When You Put The Wrong Trash In The Wrong Bin

After drinking their morning coffee from Starbucks, most Americans would often stop at the predicament of where to dispose of their plastic cup and their straw blue or brown bins? More often than not, people don't stop to think about whether they dispose of it in the right bin, because for them, the right thing to do is to get it disposed of. Those who aim for sustainability would think that they should put this cup at the recycling bin, but that is where they are wrong. A plastic cup does not have any room in the recycling process.

What people often overlook is the fact that recycling isn't just one process. There are two basic types of recycling -- single and multiple streams. Single stream recycling is the easier type of recycling that's why it's the most common type used in the US. Once the recycling bin is picked from your community, it is directed to a sorting plant where the items will be identified whether they will be directed to the landfill or the recycling plant.
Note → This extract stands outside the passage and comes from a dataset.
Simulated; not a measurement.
{"property": "adsorption energy", "adsorbate": "Ta(NMe2)5", "adsorbate_name": "pentakis(dimethylamido)tantalum", "adsorbate_formula": "C10H30N5Ta", "surface": "bare bixbyite In₂O₃(111)", "series": ["Adsorption of compounds of Ta on bare bixbyite In₂O₃(111), changing the ligands", "Adsorption of Ta(NMe2)5 on bare oxides, changing the oxide", "Adsorption of Ta(NMe2)5 on bixbyite In₂O₃(111), changing how the surface is ended"], "definition": "The energy of the slab with one adsorbate, less those of the relaxed clean slab and the free adsorbate, so that a negative one means binding. It has no zero-point, thermal or spin–orbit term.", "method": "Plane-wave PAW DFT, with a dipole correction and Gaussian smearing of 0.01 eV, extrapolated to none. r²SCAN+rVV10 relaxed the slabs at a cutoff of 570 eV with the Γ point. rev-vdW-DF2, RPBE-D3, HSE06-D3 and ωB97M-V are self-consistent single points on those structures, at 510 eV (570 for ωB97M-V). D3 is the dftd3 library's, with zero damping for RPBE and Becke–Johnson damping for HSE06. The free adsorbate is in a box, at Γ, relaxed from a conformer that the learned potential OrbMol chose. The DFT code's cutoffs are the middle of a smooth edge, and its single points have its search for lower electronic states. The slab's runs have no spin, and that with the adsorbate was tested for a magnetic state.", "slab": "The slab was cut from the bulk crystal, with 3 trilayers, of which the lowest is held. Its back is bare and relaxed. Its cell has 72 O and 48 In, and one adsorbate on one side, which is 0.56 per nm².", "search": "The learned potential PET-MAD with D3 and another learned potential proposed poses from 240 starts and 48 further moves. DFT took a few steps in 10 trials, and went on to relax 2. The search was for the whole molecule, and didn't look for its reactions, whose products may lie much lower. Starts were put in contact, so a barrier may lie between the gas and a structure here.", "known_errors": "Against 25 measured energies of small molecules on bare MgO, TiO₂ and ZnO, r²SCAN+rVV10 passed our check. It missed them by 0.12 eV on average (20% of their mean), always binding too strongly, and changes between like cases by 0.08 eV (23%). The other methods' errors in the energies were 9% in rev-vdW-DF2, 17% in RPBE-D3, 24% in HSE06-D3 and 19% in ωB97M-V. None of those adsorbates had Ta, so this case counts as unchecked. In 76 adsorptions of molecules on silicon and, less often, its oxide and nitride, mostly weak ones, the mean differences from our values corrected to CCSD(T) were 8% (0.05 eV) for r²SCAN+rVV10, 10% for rev-vdW-DF2, 12% for ωB97M-V, 15% for RPBE-D3 and 17% for HSE06-D3. In 70 random cases, two searches that were at least as thorough as this one differed by over 0.05 eV in five (by up to 1.2 eV, or about 50%), and in a sixth only one of them found a minimum with the molecule whole. So a lower structure is missed in a few per cent or more. In 25 cases, 1.3 to 2 times the area moved the energy by 0.02 eV on average (1%), and 0.19 at most. In 27 cases on nine crystalline faces, a slab half as thick again moved it by 0.01 eV on average (1%) and 0.08 at most, but on rutile TiO₂(110) the thickness moved it by up to 0.3 eV (12%).", "doubts": ["Some of these results are doubtful; see the notes after them."], "adsorption_energy_eV": {"r²SCAN+rVV10": -2.18, "rev-vdW-DF2": -1.46, "RPBE-D3": -1.31, "HSE06-D3": -2.24, "ωB97M-V": -2.39}, "agreement": "The 5 functionals agree on the sign. They span 1.08 eV, or 50% of r²SCAN+rVV10's value.", "in_r²SCAN+rVV10": {"geometry": {"about": "A bond here is a distance within 0.4 Å of the sum of two covalent radii, or 0.3 Å with H.", "binding": "Its Ta is bonded to 1 O of the surface; 2 of its N are each bonded to 1 In of the surface.", "bonds_to_the_surface": {"adsorbate Ta (which had bonds to 5 N) to surface O (which had bonds to 3 In)": {"ang": [2.02], "bond_index_ICOBI": [0.76]}, "adsorbate N (which had bonds to 2 C and 1 Ta) to surface In (which had bonds to 5 O)": {"ang": [2.22, 2.27], "bond_index_ICOBI": [0.51, 0.46]}}, "height_of_its_lowest_N_over_the_outermost_O_ang": 1.01, "its_most_changed_bonds_free_and_adsorbed_ang": {"Ta–N": [[2.026, 2.5], [2.042, 2.44], [2.042, 1.999], [1.985, 2.019]], "C–N": [[1.444, 1.469], [1.448, 1.467], [1.453, 1.471], [1.445, 1.462]]}, "largest_move_in_the_slab_but_for_H_ang": {"O": 0.55}, "shortest_distance_to_its_periodic_images_ang": 6.68}, "parts_of_the_energy_eV": {"straining_the_slab": 1.51, "straining_the_adsorbate": 4.24, "joining_the_two_in_those_shapes": -7.93}, "rVV10's_term_within_the_whole_eV": -1.19, "bader_charges_e": {"net_on_the_adsorbate's_atoms": 0.16, "at_its_closest_bonds_before_and_after": {"adsorbate Ta (which had bonds to 5 N)": [2.64, 2.73], "surface O (which had bonds to 3 In)": [-1.23, -1.29], "adsorbate N (which had bonds to 2 C and 1 Ta)": [-1.22, -1.17], "surface In (which had bonds to 5 O)": [1.89, 1.88]}}, "dipole_of_the_free_adsorbate_debye": 0.68, "shift_of_the_vacuum_level_on_adsorption_eV": -0.97, "other_relaxed_structures": [{"binding": "Its H is near enough to the surface's In for a long or partial bond.", "closest_bonds": ["adsorbate H (which had bonds to 1 C) to surface In (which had bonds to 5 O), 2.37 Å"], "energy_from_the_same_zero_eV": -1.5}], "structure": {"about": "In Å, from the slab's nearest atom, with z along the outward normal.", "cell_ang": [[14.324, 0.0, 0.0], [-7.162, 12.405, 0.0], [0.0, 0.0, 32.0]], "adsorbate": ["Ta 1.84 -2.69 2.44", "C 2.45 -6.11 1.90", "N 1.62 -4.98 1.48", "C 0.23 -5.44 1.67", "H 2.11 -7.05 1.43", "H 3.50 -5.97 1.65", "H 2.37 -6.27 2.98", "H -0.47 -4.62 1.51", "H 0.08 -5.83 2.68", "H -0.01 -6.27 0.99", "C 4.86 -1.30 2.27", "N 4.14 -2.42 1.66", "C 5.11 -3.51 1.65", "H 5.09 -1.49 3.33", "H 4.28 -0.38 2.19", "H 5.84 -1.13 1.78", "H 4.64 -4.46 1.38", "H 5.60 -3.64 2.62", "H 5.95 -3.32 0.95", "C -0.88 -1.56 2.95", "N -0.05 -2.75 3.08", "C -0.76 -3.71 3.91", "H -0.54 -0.90 2.16", "H -0.89 -0.99 3.89", "H -1.91 -1.84 2.69", "H -1.12 -3.22 4.82", "H -0.13 -4.54 4.19", "H -1.65 -4.09 3.39", "C 3.70 -4.47 4.34", "N 2.57 -3.61 4.09", "C 1.93 -3.35 5.38", "H 4.14 -4.86 3.43", "H 3.41 -5.32 4.97", "H 4.49 -3.93 4.89", "H 2.66 -2.97 6.10", "H 1.13 -2.61 5.29", "H 1.51 -4.27 5.80", "C 2.77 -0.52 4.42", "N 2.12 -0.83 3.16", "C 1.62 0.42 2.61", "H 3.33 -1.37 4.81", "H 3.47 0.31 4.28", "H 2.04 -0.20 5.17", "H 1.00 0.94 3.35", "H 2.46 1.09 2.36", "H 1.01 0.23 1.73"], "nearest_atoms_of_the_slab": ["O 0.00 0.00 0.00", "O 1.57 -2.42 0.46", "In 1.74 -4.68 -0.71", "In 3.54 -1.79 -0.43", "O -1.98 -2.91 0.47", "In 1.54 1.40 -0.45", "O 3.34 0.37 -0.04", "In 5.56 -5.14 -0.88", "O 3.78 -4.00 -0.97", "In -0.10 -8.20 -0.68", "O 6.98 -3.56 -1.39", "O 1.55 -6.77 -1.09", "In 7.41 -1.64 -0.50", "In -2.19 -4.77 -0.51", "O 7.26 0.43 0.14", "O 1.57 -9.27 -0.01", "O -1.62 -6.74 -1.17", "In 3.16 -8.22 -0.89", "O -0.25 -4.10 -1.30", "O 5.45 -1.11 -1.15", "In -0.36 -2.00 -0.64", "O 8.89 -2.79 0.47", "In 5.33 1.05 -0.40", "O 7.29 -6.00 -0.03", "O 5.02 -7.28 -0.88", "O 1.87 3.47 0.01", "O -3.57 0.16 0.48", "In -1.87 0.89 -0.54"]}}, "orbital_levels_from_the_vacuum_eV": {"about": "A thin slab's edges differ from a thick crystal's, and may be those of either face. An empty level within 1.2 eV of the vacuum is left out.", "r²SCAN+rVV10": {"clean_slab_over_the_whole_zone": {"highest_filled": -6.5, "lowest_empty": -5.09}, "free_adsorbate": {"highest_filled": -4.47}, "with_the_adsorbate_on_the_mesh": {"highest_filled": -4.69, "lowest_empty": -4.05, "shares_of_those_on_the_adsorbate": [0.96, 0.03]}}, "HSE06": {"clean_slab_over_the_whole_zone": {"highest_filled": -7.18, "lowest_empty": -4.79}, "free_adsorbate": {"highest_filled": -5.08}, "with_the_adsorbate_on_the_mesh": {"highest_filled": -5.24, "lowest_empty": -3.82, "shares_of_those_on_the_adsorbate": [0.96, 0.03]}}}, "notes_on_the_results": {"doubts": ["It counts as whole, but has 2 Ta–N bonds stretched by over 18%, and so has gone part of the way to a reaction."]}, "runs_below": "They are those on the slab with its adsorbate, and any that ran out of memory. The references' had like inputs, and are left out with their warnings. The first steps were stopped after six on purpose, which the DFT code can call a failure.", "run_times": ["run in the DFT code that needed more memory, 2 runs: 96 to 430 s each on 8 vCPUs (AMD EPYC).", "relaxations with a learned potential, and not DFT (166 atoms): 65 s on one shared H100.", "search for poses with the learned potential PET-MAD-S 1.6.0 and D3 (166 atoms): 2,868 s on 16 vCPUs (AMD EPYC).", "r²SCAN+rVV10 first steps from several poses in the DFT code, 3 runs (166 atoms): 595 to 1,977 s each on 8 vCPUs (Intel Xeon).", "r²SCAN+rVV10 relaxation, 2 runs (166 atoms): 312 to 642 s each on 8 vCPUs (AMD EPYC, Intel Xeon).", "r²SCAN+rVV10 single point, 2 runs (166 atoms): 264 to 451 s each on 16 vCPUs (AMD EPYC, Intel Xeon).", "rev-vdW-DF2 and RPBE single points (166 atoms): 103 s on 8 vCPUs (AMD EPYC).", "HSE06 single point (166 atoms): 936 s on 8 vCPUs (Intel Xeon).", "ωB97M-V single point (166 atoms): 1,525 s on 16 vCPUs (AMD EPYC)."]}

But happens when people toss the wrong trash to the wrong bin? This is where the process of sorting becomes rough. Though sorting remains to be a difficult process, it is the most important. "The reason for this is simple. Thirty percent of those that are put in the recyclable bin shouldn't be there, to begin with," Jeremy Walters said, a community relations manager.

Paper, cardboard, plastic bottles, metal cans, and jugs are all separated at the opera-sorting stage. This is where the employee's sort through all the materials to make sure they don't contain anything that could cause damage to the machines, which may also cost thousands of dollars for repair alone. And then, the materials are separated by size.

"All recyclable materials go through a magnetic separator. All the residual material goes directly to the landfill," Walters explained.

People think that they are helping the world when they put everything they don't need into the recycle bin, but they don't realize that what they are doing may be hurting the environment more. For instance, an empty pasta sauce jar that remained unwashed could cause contamination to the other materials that may be recycled like cardboard and paper. Plastic shopping bags that are thought to be recyclable poses a greater risk as they could wrap around the machine that does the recycling and cause serious damage.

After all the sorting has been done, the materials are then sent to recycling plants mostly found in South East Asian Countries. China used to process an estimated 45% of the total amount of trash for recycling, so when it closed its doors, first world countries like the US had difficulty on the weight of the waste in their hands. Everyone began the need to learn how to sort their trash while others were busy trying to cuff the use of single-use plastic.

Good intentions of people to recycle may only be making the environment worse. Not only does it cost the environment, but it could mean much more work for the economy.